U.S. Soy Production
Soybeans in the U.S. are planted on approximately 72 million acres (29 million hectares) each year and produce an average of 2,850 million bushels (77 million metric tons). Soybeans can be grown throughout the United States but the ideal planting locations are in the midwest. Iowa, Illinois and Minnesota are the top producing states.
The soybean seed is planted as early as April 15th or as late as July 15th. Planting dates vary depending on the latitude and geographic region. Classification of soybean cultivars into maturity groups help U.S. farmers choose correct varieties for their regions. Farmers may plant 6 to 10 different varieties of soybeans each growing season. Seeds develop in pods with each pod containing 1-5 seeds, but the most common varieties contain 2-3 seeds per pod.
Soybeans are considered dry mature when seed moisture reduces to less than 14% in the field. Harvesting date depends on the variety, growing regions, planting date, and local weather conditions. The most active harvest periods are during the months of October and November.

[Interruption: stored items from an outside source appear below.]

{"compound": "TiMoS3Se", "space_group": "No. 156", "system": "-0.5% uniaxial strain along [11-20]", "method": "LDA", "remark": "doubtful", "electronic density of states near the Fermi level (within about 0.2 eV) [states/eV per atom]": 0.218}
{"compound": "PdCuCoSn", "space_group": "No. 25", "method": "PBEsol", "electronic density of states near the Fermi level (within about 0.2 eV) [states/eV per atom]": 0.920, "spin polarisation near the Fermi level [%]": -49.11, "highest spin magnetic moment among all atomic sites [Bohr magnetons]": 0.960}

Computed values

r2SCAN+rVV10 predicts that an SnS-type monolayer of SnSe (at +2% strain along the zigzag axis with the other axis held, uniform polarization reversal at fixed lattice) (remark: not checked against measurements) has an energy barrier ΔE for ferroelectric switching of 61.11 meV per 4-atom cell.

First-principles data

Formula & Space group & System & Method & Remark & Result \\
\hline
YIr$_3$Si$_2$ (yttrium iridium silicide) & P6/mmm, hexagonal & - & LDA & - & N(E) within ~0.2 eV of E$_F$ 0.306 states/eV per atom \\
Hf$_2$ZrSe$_4$Te$_2$ & P$\bar{3}$m1, trigonal & under biaxial strain of +1.5% in the (0001) plane & SCAN+rVV10 & - & N(E) within ~0.2 eV of E$_F$ 0.099 states/eV per atom; energy relative to the unstrained structure 3.474 meV atom⁻¹; mean biaxial stress (tension positive) 1.466 GPa \\
Ta-Rh compound TaRh$_5$ & Cmmm, orthorhombic & under biaxial strain of +1% in the (010) plane & HSE06 & - & N(E) within ~0.2 eV of E$_F$ 0.494 states/eV per atom; energy relative to the unstrained structure 3.926 meV atom⁻¹; mean biaxial stress (tension positive) 4.381 GPa \\
Ta-Nb-Ru-Co compound TaNbRuCo$_3$ & R3m, rhombohedral & - & r²SCAN & - & N(E) within ~0.2 eV of E$_F$ 0.941 states/eV per atom; DOS spin polarization near E$_F$ -0.27 %; maximum site-projected spin moment 1.506 μ_B \\
Ca$_3$Hg$_2$AsP$_3$ & Cm, monoclinic & - & r²SCAN & - & N(E) within ~0.2 eV of E$_F$ 0.055 states/eV per atom \\
Nb2MoCu & P4/mmm & - & WC & - & N(E) within ~0.2 eV of E$_F$ 0.833 states/eV per atom; average Fermi velocity 3.491 10⁵ m/s \\
CaInF6 & Fm-3m & +3% biaxial strain in the (001) plane & r²SCAN & doubtful: the average over energy may be far from the value at the Fermi level itself, and can even change the other way & N(E) within ~0.2 eV of E$_F$ 1.819 states/eV per atom \\
ZrTaS$_2$Te$_2$ & P3m1, trigonal & [1$\bar{1}$00] axis strained by -3.6%, remaining dimensions unchanged & SOGGA & - & N(E) within ~0.2 eV of E$_F$ 0.577 states/eV per atom \\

Computed values

PBEsol gives NbSiC2 (P3m1) a unit-cell parameter a of 3.207 Å and a lattice parameter c of 16.36 Å.
PBE0@PBE gives ordered Ga0.2Al0.8Sb (Imm2) a calculated lowest direct bandgap of 2.297 eV. Experiment gives Ga0.2Al0.8Sb (alloy, F-43m) a band gap of 1.49 eV (300 K, cast ingot, p-type 8.6e17 to 2.8e18 cm-3, optical).
PBEsol gives a free-standing 2D crystal of 1T-titanium diselenide (1 layer) an E_vac − EF of 5.37 eV.
PBEsol gives RhCuAl4 (I422) a calculated band gap of 0.00 eV.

tetragonal NbP (niobium monophosphide) in I4<sub>1</sub>md, unsupported (112) film with a thickness of 0.66 nm, made, 6-atomic-layer slab, asymmetrically terminated, topmost layer Nb, 300 K, J ∥ [1-10] / PBEsol on rescaled r2SCAN geometries (remark: not checked against measurements; functionals differ widely on its moments) / Sharvin conductance per unit width with E<sub>F</sub> shifted by -0.2 eV 3.38 G₀/nm / Sharvin conductance per unit width with E<sub>F</sub> shifted by -0.1 eV 3.48 G₀/nm / Sharvin conductance per unit width with E<sub>F</sub> shifted by +0.1 eV 4.13 G₀/nm / Sharvin conductance per unit width with E<sub>F</sub> shifted by +0.2 eV 4.36 G₀/nm
reaction N2H4* → NH2NH* + H* on Ru(0001) precovered with 0.6 cymene per nm², 1.59 nm² cell, cymene: p-cymene / rev-vdW-DF2 (remark: not checked against measurements) / ΔE<sub>rxn</sub> (species adsorbed separately) -0.78 eV
reaction HfOI<sub>2</sub>(g) → HfI<sub>2</sub>(g) + O(g) / ωB97M-V//ωB97X-D3(BJ) (remark: not checked against measurements; spin-contaminated) / BDE at 0 K 7.32 eV
cubic InP (indium monophosphide) in F-43m, C substituting for In at the P core of a 30° Shockley partial, Burgers vector 1/6⟨112⟩, line along ⟨110⟩, glide plane (111), core structure: glide set, with its core atoms paired along the line, one defect per 16.7 Å of line / DFT-r2SCAN (remark: this method missed its lab check in Si) / defect–dislocation interaction energy at E<sub>F</sub> = E<sub>g</sub>/2 above the VBM, attraction counted as positive, charge 0 at the core and +1 in bulk 1.01 eV / defect–dislocation interaction energy at defect charge q = +1, with attraction counted as positive 0.52 eV / defect–dislocation interaction energy at defect charge q = 0, with attraction counted as positive 1.22 eV / defect–dislocation interaction energy at defect charge q = -1, with attraction counted as positive 1.56 eV
a-InGaZnO (In:Ga:Zn = 1:3:2), O atom (neighbours Ga at 1.82 Å (which has 3 O), In at 2.08 Å (5 O), In at 2.14 Å (6 O); 3.2 Å from the defect) at an O vacancy holding one H (charge 0; as H on metal; the missing O was bonded to 1 In, 1 Ga and 1 Zn; nearest metals Zn at 1.8 Å, Ga at 1.8 Å, In at 2.5 Å, Ga at 3.1 Å and Zn at 3.2 Å) / DFT-r2SCAN (remark: a learned potential made the glass; this form is never the stable one in HSE06) / s-projected atomic spin population (PAW sphere) 0.005 electrons / atomic p spin population (PAW sphere) 0.045 electrons
hydroxylated α-Al<sub>2</sub>O<sub>3</sub>(0001) with a bridging OH density of 15.3 nm⁻², band of the O-H stretch of weakly hydrogen-bonded OH bonded to two Al and Mo (one mode per cell) at the reacting site after the step O-H* + O-MoF5* → (O)2MoF4* + HF (earlier: MoF6 binds at O-H and loses F as HF), A<sub>cell</sub> = 1.4 nm² / DFT-PBEsol (remark: the product may have lower forms) / mean bond length ⟨r⟩ of the stretching bonds 0.976 Å
adsorbed CH<sub>3</sub>CH<sub>2</sub>CH<sub>2</sub>C on Si-terminated Mo<sub>3</sub>Si(110) / r2SCAN+rVV10//rev-vdW-DF2 (remark: the same calculation in rev-vdW-DF2 missed its lab check) / ΔE<sub>form</sub> (ref. CH<sub>4</sub>(g) and H<sub>2</sub>(g)) 3.33 eV
GaN in P63mc, wurtzite structure / DFT-PBEsol / length of lattice vector a 3.186 Å / c lattice constant 5.190 Å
First-principles data

* C substituting Si at the Σ3 (111)[1-10] symmetric tilt GB in Fm3̄m fluorite NiSi2, one impurity atom per 0.88 nm²: GGA-PBEsol (remark: not checked against measurements) segregation energy from a substitutional site in bulk NiSi2 (negative if bound) (most stable site) -0.35 eV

First-principles data

Q: What does DFT (r2SCAN) give for NbS (niobium(II) sulfide) in #129 (remark: doubtful)?
A: The average Fermi velocity is 4.679 10⁵ m/s.

Task: estimate the DFT (r2SCAN) result for Hf2Sn in #139 ((001) plane strained biaxially by -1.5%).
Answer: average Fermi velocity 3.506 10⁵ m/s, ΔE vs. the undeformed cell 6.612 meV/atom and avg. in-plane stress (+ = tension) -3.324 GPa

Task: estimate the hybrid DFT (HSE06) result for HfPo in Fm-3m (remark: doubtful).
Answer: average Fermi velocity 6.192 10⁵ m/s

Task: estimate the TASK result for AgInSTe in #160 (remark: doubtful).
Answer: average Fermi velocity 2.814 10⁵ m/s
* MgZrPdZn [F-43m], (110) surface, 18.3 Å film: r²SCAN density of states within about 0.2 eV of the Fermi level 0.504 states/eV per atom
* Li2NiIn(110) [F-43m, no. 216], slab thickness = 10.8 Å: r²SCAN+rVV10 density of states within about 0.2 eV of the Fermi level 0.453 states/eV per atom
* SrIr2Si2, slab cut parallel to the (100) plane, slab thickness of about 8 Å, indexed in the ordered cell, Ir atoms nearest the surface replaced with Co: HISS density of states within about 0.2 eV of the Fermi level 0.458 states/eV per atom
* Ca5Mg4Y(101) [P4/mmm, no. 123], slab thickness = 3.8 Å: HSE12s density of states within about 0.2 eV of the Fermi level 0.891 states/eV per atom
* MgZr3N4(100) [I4/mmm, no. 139], slab thickness = 9.0 Å: HISS density of states within about 0.2 eV of the Fermi level 0.124 states/eV per atom
* Ni5GeAs2 [Immm, no. 71]: LDA density of states within about 0.2 eV of the Fermi level 0.697 states/eV per atom
* CaLaCo4P4(101) [P4/mmm, no. 123], slab thickness = 7.1 Å: r²SCAN density of states within about 0.2 eV of the Fermi level 0.415 states/eV per atom, largest spin moment on one atom 0.000 μB
* Zr2S3 [C2/m], (010) surface, 21.4 Å film: GGA-PBEsol density of states within about 0.2 eV of the Fermi level 0.374 states/eV per atom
PET-OMat-S (machine-learned potential) predicts that YZr3Al8 (space group P3m1, No. 156) has a volume of 18 Å³/atom.
PET-MAD-S 1.6 (machine-learned potential) gives BaCuInSn2 (space group Imm2) a lowest optical phonon at the zone centre (negative if imaginary) of 59.34 cm⁻¹.
r²SCANh predicts that NaAgO2 (space group C2/c, No. 15) has a calculated smallest direct gap of 2.765 eV.
PBEsol+DMFT gives Ni2In2SnSb (space group P-4m2, No. 115) a largest lasting moment of a d shell in the paramagnet of 0.044 μB, a largest instantaneous moment of a d shell of 0.949 μB and a mass enhancement of the quasiparticles of 1.118.
AM05 gives ordered In0.5Al0.5Bi (space group R3m, No. 160) a density of states within about 0.2 eV of the Fermi level of 0.060 states/eV per atom.
PET-OMat-S (machine-learned potential) gives La4CuIn3 (space group Pmm2, No. 25) ([010] axis strained uniaxially by -0.5%) (remark: without LO-TO splitting) a highest zone-center phonon of 148 cm-1.
N12 gives ordered Cd0.8Zn0.2Te (space group I-4m2, No. 119) a volume of 33 Å³/atom.
HSE06 gives KCoO2 (space group P4/nmm, No. 129) ((001) biaxial strain, ε∥ = +2%, ε⊥ = 0) (remark: not the ground state) a calculated band gap of 2.9 eV.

Calculated properties

PBE+D3(BJ) gives orthorhombic AuBiH4 in Cmmm an energy of formation of 0.46 eV per atom.

PET-OMat-S (machine-learned potential) gives orthorhombic CaVAsBr in Pmm2 an energy of formation of -0.62 eV per atom.

revPBE predicts that NbCoAl2 in I-4m2 has an energy of formation of -0.22 eV per atom.

PBE gives rock salt SnSe in Fm-3m an energy of formation of -0.43 eV per atom. Experimentally, SnSe (SOL-B) has a formation enthalpy of -22.6 kcal/mol (298 K).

DFT-PBE run on BaAs2 in P6/mmm finished: formation enthalpy = -0.77 eV/atom
DFT-PBE run on HgLiNa in #187, on the lattice of NaAuHg finished: electronic density of states near the Fermi level (within about 0.2 eV) = 0.484 states/eV per atom, mean Fermi velocity ⟨v_F⟩ = 7.109 10⁵ m/s, G_H = 8.48 GPa, VRH Young's modulus = 22.47 GPa, C11 = 39.97 GPa, C12 = 17.99 GPa
PET-MAD-S 1.6 (machine-learned potential) run on AlGaN₂ in #156, P3m1 order with 50% unlike pairs finished: mean atomic volume = 10.9 Å³ per atom
DFT-PBEsol run on C in #227, +3% biaxial strain in the (001) plane finished: mean atomic volume = 5.9 Å³ per atom [observed: unstrained C (Fd-3m): volume 5.67 Å³/atom (323 K, diffraction)]
DFT (r2SCAN) run on FeSrCO₂ in #123 finished: magnetic moment per atom = 0.36 μB per atom
DFT (r2SCAN) run on 6H-SiC finished: effective mass of electrons = 0.49 mₑ [observed: electron mass 0.61 m_e (6H)]
rev-vdW-DF2 run on BiCrTi in #189 (remark: doubtful: it includes the strain energy of another functional's geometry) finished: formation enthalpy = 0.31 eV/atom
EAM (force field) run on W3Ag2 in Fmmm, +2.4% biaxial strain in the (100) plane finished: mean atomic volume = 17.3 Å³ per atom
DFT-PBEsol run on HfTaC₂ in #164 finished: electronic density of states near the Fermi level (within about 0.2 eV) = 0.289 states/eV per atom, mean Fermi velocity ⟨v_F⟩ = 5.976 10⁵ m/s
DFT-PBE run on NiFeB₂ in #38, +1.5% uniaxial strain along [100] finished: electronic density of states near the Fermi level (within about 0.2 eV) = 0.404 states/eV per atom, mean Fermi velocity ⟨v_F⟩ = 3.343 10⁵ m/s, spin polarisation near the Fermi level = 9.71 %, maximum spin magnetic moment on a single atom = 1.147 μB, strain energy per atom = 1.740 meV atom⁻¹, axial stress under uniaxial loading (tensile positive) = 4.406 GPa
HSEsol run on Ga₄Se₃S in #156, -1% biaxial strain in the (0001) plane finished: calculated bandgap = 1.86 eV
optB88-vdW run on Sc3W3Sb2 in Amm2, at 2 GPa finished: mean atomic volume = 19.1 Å³ per atom
SevenNet-l3i5 (machine-learned potential) run on TaTbSrBaO₆ in #216 finished: mean atomic volume = 15.4 Å³ per atom
WC run on rock-salt LaS in Fm-3m finished: electronic density of states near the Fermi level (within about 0.2 eV) = 0.550 states/eV per atom, mean Fermi velocity ⟨v_F⟩ = 7.181 10⁵ m/s
DFT (r2SCAN) run on PtRbCsI₆ in #216 finished: a = 11.47 angstrom, mass per unit volume = 5.169 g cm⁻³, mean NN distance = 3.000 angstrom, minimum distance from Pt to its nearest neighbors = 2.697 angstrom, maximum distance from Pt to its first-shell neighbors = 2.697 angstrom
DFT (LDA) run on Ge₄SSe₃ in #6, +1.2% biaxial strain in the (001) plane finished: effective mass of electrons = 0.25 mₑ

First-principles data

DFT (PBEsol) predicts that B1 TlCl has a one-third of the trace of the high-frequency dielectric tensor of 4.687, an isotropically averaged refractive index n(λ → ∞) of 2.165 and a birefringence n∥ − n⊥ relative to the optic axis of 0.000. In experiments on TlCl (CsCl type, Pm-3m), the electronic permittivity is 5.1 (infrared reflectivity oscillator fit). In experiments on TlCl (cubic, Pm-3m), the refractive index is 2.247 (at 589 nm). DFT (PBEsol) predicts that Ru₃CoGeSi₃ in No. 6 has an average distance from the Ru site to its 10 nearest neighbors of 2.628 angstrom. DFT (PBEsol) predicts that La₂FeTiS₆ (lanthanum iron titanium sulfide) in No. 225 (at a pressure of 6 GPa) (remark: doubtful) has a density of states within about 0.2 eV of the Fermi energy of 0.213 states/eV per atom. DFT-LDA predicts that SnGe₅Si₂ in No. 160 ((0001) plane strained biaxially by +0.75%) has a density of states within about 0.2 eV of the Fermi energy of 0.031 states/eV per atom, a ΔE vs. the undeformed cell of 1.239 meV per atom and a direction-averaged in-plane stress σip (positive for tension) of 1.222 GPa. EAM (force field) gives the Ti-Mo-Co compound Ti₃Mo₃Co₇ in No. 160 ((112̄0) plane strained biaxially by -1.5%) a ΔE vs. the undeformed cell of 5.568 meV per atom and a direction-averaged in-plane stress σip (positive for tension) of -4.430 GPa. AM05 predicts that NaMnSb (sodium manganese antimonide) in No. 129 (remark: not the ground state) has a density of states within about 0.2 eV of the Fermi energy of 0.648 states/eV per atom, a degree of spin polarisation around EF of -30.32 % and a highest spin moment of any atom of 3.799 μ_B. Experiment gives it an ordered moment of 4.08 μB (powder, for Mn, 24 K, neutron diffraction). PET-OMat-S (machine-learned potential) gives rock salt MgS ((111) plane strained biaxially by +2.25%) a ΔE vs. the undeformed cell of 8.719 meV per atom and a direction-averaged in-plane stress σip (positive for tension) of 3.394 GPa. r2SCAN meta-GGA predicts that ZnHgSTe in No. 160 has a density of states within about 0.2 eV of the Fermi energy of 0.029 states/eV per atom.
First-principles data

When Ag2ZnSiSe4 (C2, monoclinic) (C2 order) is calculated with MACE-MPA-0+D3(BJ) (machine-learned potential), the volume is 23.8 Å3/atom.
When CoPtNi2Si4 (P21/m) (-0.8% biaxial strain in the (001) plane) is calculated with PBE, the volume is 12.8 Å3/atom.
We ran LDA on CoGeH3 (Cmcm, orthorhombic) and found that its volume is 8.0 Å3/atom.
As measured, FeRh (Pm-3m) has a volume of 13.41 Å³/atom (diffraction). We ran PBEsol on B2 FeRh and found that its volume is 13.2 Å3/atom.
First-principles data

| formula | symmetry | system | method | result |
|---|---|---|---|---|
| Sr2PdNi3Ge4 | C222 | - | v2-sregTM | electronic DOS in a window of about ±0.4 eV centered on the Fermi energy 0.581 states/eV per atom |
| BaCaPtAl | R3m, no. 160 | - | PBEsol | electronic DOS in a window of about ±0.4 eV centered on the Fermi energy 0.897 states/eV per atom |
| Nb₄CoAs | P4/mcc, no. 124 | - | r2SCAN+rVV10 | electronic DOS in a window of about ±0.4 eV centered on the Fermi energy 0.737 states/eV per atom |
| B2 VRu | Pm-3m | In substituting for V, 25% In | TASK | electronic DOS in a window of about ±0.4 eV centered on the Fermi energy 0.687 states/eV per atom; spin polarisation in the vicinity of the Fermi level 70.38 %; M_tot per cell 2.248 Bohr magnetons; largest on-site spin moment 1.328 Bohr magnetons |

Soybeans are stored at farms, elevators, and processing plants in various types of storage facilities before being channeled to the next destination. Local elevators will store and condition the soybeans before selling and shipping to a soybean processor or export elevator. Farmers may also transport soybeans by truck to a regional transport facility such as a railroad or river terminal for shipment directly to a grain buying station, processing plant, or harbor facility for shipment overseas.